-- WORK REQUEST --
From the article about Ebenezer, list all the clubs and organizations that he is said to have been involved with during his time at Lafayette.

** READING PASSAGE follows **

During his time at Lafayette, Ebenezer was active in many different clubs. He was involved with the Lafayette Science Council (LSC), Speech and Debate, Model UN, Key Club and National Honor Society. With all this involvement in high school, he said that it helped him learn the importance of pursuing activities and hobbies in college.

“Continuing interest [in hobbies] is so important because in college during the first semester I joined Debate and I dropped off the wagon because I got really busy. That’s probably one of the biggest regrets I had about college. I eventually went back to Debate and I’ve been more involved recently,” Ebenezer said. “Continuing interests help you stay connected to things you’ve gotten good at in high school or things that you’ve enjoyed in high school, but also allows you to have an escape from the day.”

Ebenezer said he advises seniors to prepare for the transition from high school to college, and one of his main takeaways is the understanding that classes will be so much different.

“You need to take [college] seriously in the beginning because it’s going to be a really big jump from high school to college. What worked in high school won’t work in college at all, it’s really different,” he said. “One thing I didn’t realize when I went to college is classes in high school are very broad, but classes in college are very specific. I looked up if there was a European history class, but there was no such thing. There are only history classes for specific time periods and countries.”

This eventually lead to Ebenezer finding another passion in archaeology.

“I was going through all the classes and I didn’t realize I could take something different and I saw ancient Egyptian civilization. I thought I wouldn’t ever be able to learn that if it wasn’t for being in college,” Ebenezer said. “I had seven science classes and it was really difficult to not have anything other than science at all times. In high school, it sounds great not having to take an English class, but in college, you maybe want a break from science classes. This year I was looking forward to that and now I have a break in my schedule with my Egyptomania class.”

After looking back on his years at Lafayette, Ebenezer said he doesn’t recommend unnecessarily stressing. 

“I took a lot of things really seriously,” he said. “What’s more important is focusing on yourself as a person more holistically and not necessarily worrying about so many individual things.”

** End of READING PASSAGE **
** SUPPLIED INFORMATION follows **

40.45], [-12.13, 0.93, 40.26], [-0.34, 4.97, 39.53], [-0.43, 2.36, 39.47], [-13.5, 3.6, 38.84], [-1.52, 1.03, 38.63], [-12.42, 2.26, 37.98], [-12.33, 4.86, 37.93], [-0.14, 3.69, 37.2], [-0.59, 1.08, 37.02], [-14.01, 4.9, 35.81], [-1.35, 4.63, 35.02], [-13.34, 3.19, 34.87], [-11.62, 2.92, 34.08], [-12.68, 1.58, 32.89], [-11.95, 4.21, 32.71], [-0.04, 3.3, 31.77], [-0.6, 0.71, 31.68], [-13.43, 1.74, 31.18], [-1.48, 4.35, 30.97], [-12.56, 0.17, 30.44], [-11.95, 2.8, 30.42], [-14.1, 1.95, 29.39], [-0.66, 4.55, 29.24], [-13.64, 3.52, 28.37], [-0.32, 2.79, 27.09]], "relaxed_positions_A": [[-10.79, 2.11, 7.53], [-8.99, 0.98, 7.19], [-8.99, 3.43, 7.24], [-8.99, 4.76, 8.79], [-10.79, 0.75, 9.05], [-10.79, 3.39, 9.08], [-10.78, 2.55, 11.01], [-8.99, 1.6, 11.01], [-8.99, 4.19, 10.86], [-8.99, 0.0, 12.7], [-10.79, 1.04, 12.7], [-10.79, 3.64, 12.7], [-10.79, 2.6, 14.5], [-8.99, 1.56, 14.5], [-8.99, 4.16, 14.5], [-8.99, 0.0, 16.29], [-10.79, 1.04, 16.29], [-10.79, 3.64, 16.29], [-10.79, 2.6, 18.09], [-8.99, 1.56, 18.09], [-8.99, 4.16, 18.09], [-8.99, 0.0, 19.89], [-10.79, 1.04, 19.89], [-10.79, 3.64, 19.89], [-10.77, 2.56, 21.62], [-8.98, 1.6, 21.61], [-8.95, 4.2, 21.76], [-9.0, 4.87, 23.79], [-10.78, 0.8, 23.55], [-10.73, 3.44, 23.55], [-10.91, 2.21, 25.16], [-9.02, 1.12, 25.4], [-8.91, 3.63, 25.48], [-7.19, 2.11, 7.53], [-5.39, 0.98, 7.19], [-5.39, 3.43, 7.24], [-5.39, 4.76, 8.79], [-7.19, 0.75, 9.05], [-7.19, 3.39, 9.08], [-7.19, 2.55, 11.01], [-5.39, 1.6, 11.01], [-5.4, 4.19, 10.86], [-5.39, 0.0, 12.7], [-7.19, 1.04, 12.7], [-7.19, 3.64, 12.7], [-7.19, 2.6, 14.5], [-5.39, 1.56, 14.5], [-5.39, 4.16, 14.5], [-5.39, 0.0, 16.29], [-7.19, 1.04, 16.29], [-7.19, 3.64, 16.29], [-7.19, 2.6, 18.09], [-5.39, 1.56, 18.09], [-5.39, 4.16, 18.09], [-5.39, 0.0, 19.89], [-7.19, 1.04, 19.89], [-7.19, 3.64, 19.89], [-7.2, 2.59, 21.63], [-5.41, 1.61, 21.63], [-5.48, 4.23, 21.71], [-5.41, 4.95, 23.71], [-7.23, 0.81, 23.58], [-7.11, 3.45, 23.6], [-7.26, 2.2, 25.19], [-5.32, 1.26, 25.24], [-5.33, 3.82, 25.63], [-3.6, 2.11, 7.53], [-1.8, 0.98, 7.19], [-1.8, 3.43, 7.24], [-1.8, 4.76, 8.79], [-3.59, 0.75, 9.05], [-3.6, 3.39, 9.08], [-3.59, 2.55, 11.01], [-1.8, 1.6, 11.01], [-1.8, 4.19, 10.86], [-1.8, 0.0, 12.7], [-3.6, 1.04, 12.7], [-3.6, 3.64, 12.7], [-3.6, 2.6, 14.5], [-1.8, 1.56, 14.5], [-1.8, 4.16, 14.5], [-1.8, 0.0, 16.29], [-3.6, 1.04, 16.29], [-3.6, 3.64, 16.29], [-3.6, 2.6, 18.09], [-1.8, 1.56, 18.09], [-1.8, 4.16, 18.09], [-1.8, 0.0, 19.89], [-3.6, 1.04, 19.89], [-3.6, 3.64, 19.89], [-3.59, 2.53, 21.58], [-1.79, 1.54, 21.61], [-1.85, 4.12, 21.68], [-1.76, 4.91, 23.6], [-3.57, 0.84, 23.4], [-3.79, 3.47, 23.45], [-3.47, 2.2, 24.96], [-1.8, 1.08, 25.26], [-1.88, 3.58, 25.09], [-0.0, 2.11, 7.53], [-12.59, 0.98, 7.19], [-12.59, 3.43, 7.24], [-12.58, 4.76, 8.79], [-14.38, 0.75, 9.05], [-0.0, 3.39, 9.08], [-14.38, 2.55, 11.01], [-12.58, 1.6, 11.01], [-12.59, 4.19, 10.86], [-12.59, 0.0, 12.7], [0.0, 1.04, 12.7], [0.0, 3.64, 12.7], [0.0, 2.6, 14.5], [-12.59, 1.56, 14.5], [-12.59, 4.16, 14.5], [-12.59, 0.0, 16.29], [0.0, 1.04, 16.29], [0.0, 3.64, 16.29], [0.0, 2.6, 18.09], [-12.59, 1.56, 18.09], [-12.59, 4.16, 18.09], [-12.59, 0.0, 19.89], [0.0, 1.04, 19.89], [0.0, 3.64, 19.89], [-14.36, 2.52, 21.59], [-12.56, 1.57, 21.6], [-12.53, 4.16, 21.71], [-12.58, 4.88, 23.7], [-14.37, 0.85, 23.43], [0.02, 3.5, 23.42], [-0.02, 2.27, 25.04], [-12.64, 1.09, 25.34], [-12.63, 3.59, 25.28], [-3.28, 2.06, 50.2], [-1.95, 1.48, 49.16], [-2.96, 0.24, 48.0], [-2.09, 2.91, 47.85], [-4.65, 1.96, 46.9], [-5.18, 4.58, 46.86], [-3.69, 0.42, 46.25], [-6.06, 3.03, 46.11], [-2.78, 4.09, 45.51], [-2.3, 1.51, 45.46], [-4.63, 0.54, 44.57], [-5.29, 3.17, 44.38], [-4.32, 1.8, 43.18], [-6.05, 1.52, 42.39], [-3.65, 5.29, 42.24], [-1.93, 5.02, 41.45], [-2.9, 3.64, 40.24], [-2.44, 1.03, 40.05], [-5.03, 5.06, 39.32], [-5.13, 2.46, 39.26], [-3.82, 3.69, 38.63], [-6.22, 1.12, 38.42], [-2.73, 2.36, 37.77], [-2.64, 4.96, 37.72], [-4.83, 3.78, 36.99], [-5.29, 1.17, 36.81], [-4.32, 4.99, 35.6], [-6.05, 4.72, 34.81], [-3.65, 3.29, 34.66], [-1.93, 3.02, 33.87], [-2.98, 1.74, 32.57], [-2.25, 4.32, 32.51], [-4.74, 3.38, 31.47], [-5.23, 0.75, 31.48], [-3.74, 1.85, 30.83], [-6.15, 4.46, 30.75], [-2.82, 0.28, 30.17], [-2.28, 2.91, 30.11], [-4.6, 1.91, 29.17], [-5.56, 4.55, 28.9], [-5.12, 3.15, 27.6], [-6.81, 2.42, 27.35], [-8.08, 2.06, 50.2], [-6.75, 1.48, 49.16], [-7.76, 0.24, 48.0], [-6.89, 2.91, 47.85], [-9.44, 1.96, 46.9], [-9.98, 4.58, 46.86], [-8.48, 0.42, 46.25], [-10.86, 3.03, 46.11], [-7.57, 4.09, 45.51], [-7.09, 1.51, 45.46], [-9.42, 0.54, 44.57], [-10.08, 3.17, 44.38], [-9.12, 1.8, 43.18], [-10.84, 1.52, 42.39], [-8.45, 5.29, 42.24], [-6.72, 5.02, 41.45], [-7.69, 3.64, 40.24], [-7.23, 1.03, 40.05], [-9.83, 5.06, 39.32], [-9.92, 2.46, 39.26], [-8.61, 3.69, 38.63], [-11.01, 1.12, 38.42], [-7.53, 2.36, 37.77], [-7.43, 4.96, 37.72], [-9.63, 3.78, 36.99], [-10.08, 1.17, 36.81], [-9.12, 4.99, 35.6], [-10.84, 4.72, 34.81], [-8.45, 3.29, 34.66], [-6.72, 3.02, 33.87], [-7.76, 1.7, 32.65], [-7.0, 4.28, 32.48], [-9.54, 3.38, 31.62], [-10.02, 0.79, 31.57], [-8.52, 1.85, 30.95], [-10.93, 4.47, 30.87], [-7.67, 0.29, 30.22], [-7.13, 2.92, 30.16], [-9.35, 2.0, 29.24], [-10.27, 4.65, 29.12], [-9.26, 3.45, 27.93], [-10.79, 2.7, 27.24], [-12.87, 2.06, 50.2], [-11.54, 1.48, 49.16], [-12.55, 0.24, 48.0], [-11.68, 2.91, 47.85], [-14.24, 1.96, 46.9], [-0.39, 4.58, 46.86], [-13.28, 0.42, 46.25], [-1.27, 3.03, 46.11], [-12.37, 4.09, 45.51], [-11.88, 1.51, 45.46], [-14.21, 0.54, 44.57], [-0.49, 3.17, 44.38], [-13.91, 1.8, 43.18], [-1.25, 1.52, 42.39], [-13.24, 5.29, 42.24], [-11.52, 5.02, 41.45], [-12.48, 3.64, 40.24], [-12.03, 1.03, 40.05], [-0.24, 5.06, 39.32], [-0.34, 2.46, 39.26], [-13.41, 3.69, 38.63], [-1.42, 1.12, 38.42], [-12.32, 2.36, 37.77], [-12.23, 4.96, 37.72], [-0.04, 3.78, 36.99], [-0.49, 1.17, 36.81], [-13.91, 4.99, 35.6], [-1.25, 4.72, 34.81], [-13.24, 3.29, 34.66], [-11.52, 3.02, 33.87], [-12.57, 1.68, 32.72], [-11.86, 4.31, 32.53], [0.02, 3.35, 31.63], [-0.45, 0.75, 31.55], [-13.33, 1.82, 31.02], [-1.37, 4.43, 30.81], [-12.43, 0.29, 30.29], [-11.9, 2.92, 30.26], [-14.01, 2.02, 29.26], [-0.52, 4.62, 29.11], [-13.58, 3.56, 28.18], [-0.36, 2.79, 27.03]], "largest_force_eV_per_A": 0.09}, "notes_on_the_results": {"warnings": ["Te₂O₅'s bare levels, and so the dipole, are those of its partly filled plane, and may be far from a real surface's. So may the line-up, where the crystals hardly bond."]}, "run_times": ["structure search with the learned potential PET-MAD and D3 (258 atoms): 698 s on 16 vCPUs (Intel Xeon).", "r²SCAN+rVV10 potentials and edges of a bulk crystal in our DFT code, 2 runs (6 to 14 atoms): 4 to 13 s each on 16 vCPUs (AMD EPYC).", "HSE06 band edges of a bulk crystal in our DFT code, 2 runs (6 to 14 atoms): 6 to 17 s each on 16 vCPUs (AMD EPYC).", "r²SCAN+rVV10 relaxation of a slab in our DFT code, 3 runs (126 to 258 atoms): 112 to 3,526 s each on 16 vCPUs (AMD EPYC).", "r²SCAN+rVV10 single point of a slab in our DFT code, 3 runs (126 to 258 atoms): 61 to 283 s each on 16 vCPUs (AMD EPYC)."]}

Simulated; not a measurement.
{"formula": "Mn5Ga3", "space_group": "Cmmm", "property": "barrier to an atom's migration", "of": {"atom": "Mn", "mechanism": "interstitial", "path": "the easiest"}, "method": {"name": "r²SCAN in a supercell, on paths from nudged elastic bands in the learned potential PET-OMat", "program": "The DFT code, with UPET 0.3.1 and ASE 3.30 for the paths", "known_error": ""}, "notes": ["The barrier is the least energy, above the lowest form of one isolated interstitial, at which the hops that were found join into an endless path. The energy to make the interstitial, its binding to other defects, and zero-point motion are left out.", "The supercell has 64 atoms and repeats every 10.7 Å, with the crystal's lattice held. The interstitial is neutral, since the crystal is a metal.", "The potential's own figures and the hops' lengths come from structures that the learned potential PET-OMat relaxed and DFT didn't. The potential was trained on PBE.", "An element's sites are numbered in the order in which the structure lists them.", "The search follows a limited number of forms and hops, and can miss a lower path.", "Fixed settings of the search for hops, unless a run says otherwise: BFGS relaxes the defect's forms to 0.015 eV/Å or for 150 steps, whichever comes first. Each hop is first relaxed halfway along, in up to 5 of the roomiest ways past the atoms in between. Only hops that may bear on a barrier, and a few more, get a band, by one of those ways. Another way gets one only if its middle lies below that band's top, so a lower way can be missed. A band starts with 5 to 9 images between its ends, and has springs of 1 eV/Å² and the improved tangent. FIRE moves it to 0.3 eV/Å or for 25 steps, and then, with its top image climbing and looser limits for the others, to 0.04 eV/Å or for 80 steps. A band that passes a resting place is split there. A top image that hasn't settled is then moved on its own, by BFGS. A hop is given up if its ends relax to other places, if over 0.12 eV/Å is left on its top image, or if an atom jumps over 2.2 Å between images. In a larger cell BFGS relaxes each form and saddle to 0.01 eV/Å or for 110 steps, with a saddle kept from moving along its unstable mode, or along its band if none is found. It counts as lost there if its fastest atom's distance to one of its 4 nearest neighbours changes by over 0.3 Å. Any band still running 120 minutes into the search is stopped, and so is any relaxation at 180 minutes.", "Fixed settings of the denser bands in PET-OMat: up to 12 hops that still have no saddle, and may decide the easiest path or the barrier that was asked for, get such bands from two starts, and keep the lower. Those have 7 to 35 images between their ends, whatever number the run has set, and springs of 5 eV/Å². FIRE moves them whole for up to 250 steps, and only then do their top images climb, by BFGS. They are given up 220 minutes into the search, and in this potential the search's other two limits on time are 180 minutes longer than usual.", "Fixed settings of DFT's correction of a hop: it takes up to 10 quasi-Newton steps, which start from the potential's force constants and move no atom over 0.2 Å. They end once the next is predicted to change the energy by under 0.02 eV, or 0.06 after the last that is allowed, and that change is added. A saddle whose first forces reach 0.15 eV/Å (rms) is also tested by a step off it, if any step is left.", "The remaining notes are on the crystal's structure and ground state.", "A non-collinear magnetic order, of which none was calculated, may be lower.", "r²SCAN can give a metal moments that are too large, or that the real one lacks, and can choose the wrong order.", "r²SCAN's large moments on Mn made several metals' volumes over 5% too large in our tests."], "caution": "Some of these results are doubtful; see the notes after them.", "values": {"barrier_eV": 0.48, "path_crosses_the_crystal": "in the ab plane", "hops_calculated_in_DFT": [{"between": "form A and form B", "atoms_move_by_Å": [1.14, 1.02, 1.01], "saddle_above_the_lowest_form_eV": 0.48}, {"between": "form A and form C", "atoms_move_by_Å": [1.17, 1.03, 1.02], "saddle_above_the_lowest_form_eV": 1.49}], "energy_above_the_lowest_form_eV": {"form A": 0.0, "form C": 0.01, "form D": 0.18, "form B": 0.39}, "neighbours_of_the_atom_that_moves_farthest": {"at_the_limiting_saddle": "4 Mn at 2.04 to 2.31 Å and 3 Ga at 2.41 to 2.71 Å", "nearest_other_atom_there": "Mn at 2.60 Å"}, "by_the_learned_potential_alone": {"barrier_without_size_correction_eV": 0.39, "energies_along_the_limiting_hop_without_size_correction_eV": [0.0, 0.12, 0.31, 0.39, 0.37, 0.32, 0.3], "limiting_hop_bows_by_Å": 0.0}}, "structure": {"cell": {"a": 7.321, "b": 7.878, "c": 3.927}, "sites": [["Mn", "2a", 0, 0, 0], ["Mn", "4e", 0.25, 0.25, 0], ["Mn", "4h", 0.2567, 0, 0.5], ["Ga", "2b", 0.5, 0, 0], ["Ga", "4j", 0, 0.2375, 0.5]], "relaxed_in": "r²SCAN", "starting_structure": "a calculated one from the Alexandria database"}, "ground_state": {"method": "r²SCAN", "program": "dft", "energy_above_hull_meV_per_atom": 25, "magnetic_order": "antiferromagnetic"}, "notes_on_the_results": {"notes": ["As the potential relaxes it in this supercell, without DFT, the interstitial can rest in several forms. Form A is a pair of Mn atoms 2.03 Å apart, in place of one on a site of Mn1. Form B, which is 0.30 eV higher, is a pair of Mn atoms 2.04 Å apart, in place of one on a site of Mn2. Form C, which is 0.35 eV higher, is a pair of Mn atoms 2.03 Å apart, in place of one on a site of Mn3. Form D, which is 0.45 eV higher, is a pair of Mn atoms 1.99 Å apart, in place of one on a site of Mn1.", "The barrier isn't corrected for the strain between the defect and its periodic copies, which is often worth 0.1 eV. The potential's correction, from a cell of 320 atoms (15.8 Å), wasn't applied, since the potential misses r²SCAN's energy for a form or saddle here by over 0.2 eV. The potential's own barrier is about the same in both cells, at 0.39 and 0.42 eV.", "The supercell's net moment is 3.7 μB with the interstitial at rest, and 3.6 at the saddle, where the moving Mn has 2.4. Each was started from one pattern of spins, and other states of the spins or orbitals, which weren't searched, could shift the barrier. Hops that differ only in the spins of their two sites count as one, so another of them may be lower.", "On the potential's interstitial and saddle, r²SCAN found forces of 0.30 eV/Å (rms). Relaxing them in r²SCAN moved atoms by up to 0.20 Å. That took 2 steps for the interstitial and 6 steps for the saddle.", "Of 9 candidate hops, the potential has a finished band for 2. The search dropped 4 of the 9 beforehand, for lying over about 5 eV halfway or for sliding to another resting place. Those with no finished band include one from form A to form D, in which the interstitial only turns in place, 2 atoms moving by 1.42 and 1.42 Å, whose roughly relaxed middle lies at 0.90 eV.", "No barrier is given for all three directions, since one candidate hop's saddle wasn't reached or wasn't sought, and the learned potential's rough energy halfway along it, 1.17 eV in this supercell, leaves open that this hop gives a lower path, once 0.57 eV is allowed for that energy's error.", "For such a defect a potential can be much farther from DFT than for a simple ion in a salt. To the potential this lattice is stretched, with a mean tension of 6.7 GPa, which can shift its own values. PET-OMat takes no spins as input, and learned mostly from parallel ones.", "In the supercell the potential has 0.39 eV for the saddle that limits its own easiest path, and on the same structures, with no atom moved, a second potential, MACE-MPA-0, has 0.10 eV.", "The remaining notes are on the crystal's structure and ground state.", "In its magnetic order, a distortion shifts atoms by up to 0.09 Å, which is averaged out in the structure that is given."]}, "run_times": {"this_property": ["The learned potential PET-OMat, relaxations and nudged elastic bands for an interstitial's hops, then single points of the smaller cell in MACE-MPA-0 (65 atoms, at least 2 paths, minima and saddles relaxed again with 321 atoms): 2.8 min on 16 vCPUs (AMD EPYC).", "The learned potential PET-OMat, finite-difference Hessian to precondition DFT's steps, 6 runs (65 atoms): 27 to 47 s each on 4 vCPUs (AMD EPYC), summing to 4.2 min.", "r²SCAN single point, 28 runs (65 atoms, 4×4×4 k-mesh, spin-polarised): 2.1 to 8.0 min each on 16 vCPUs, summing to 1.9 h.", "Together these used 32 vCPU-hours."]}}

** End of SUPPLIED INFORMATION **

-- WRITTEN ANSWER --
- Lafayette Science Council (LSC)
- Speech and Debate
- Model UN
- Key Club
- National Honor Society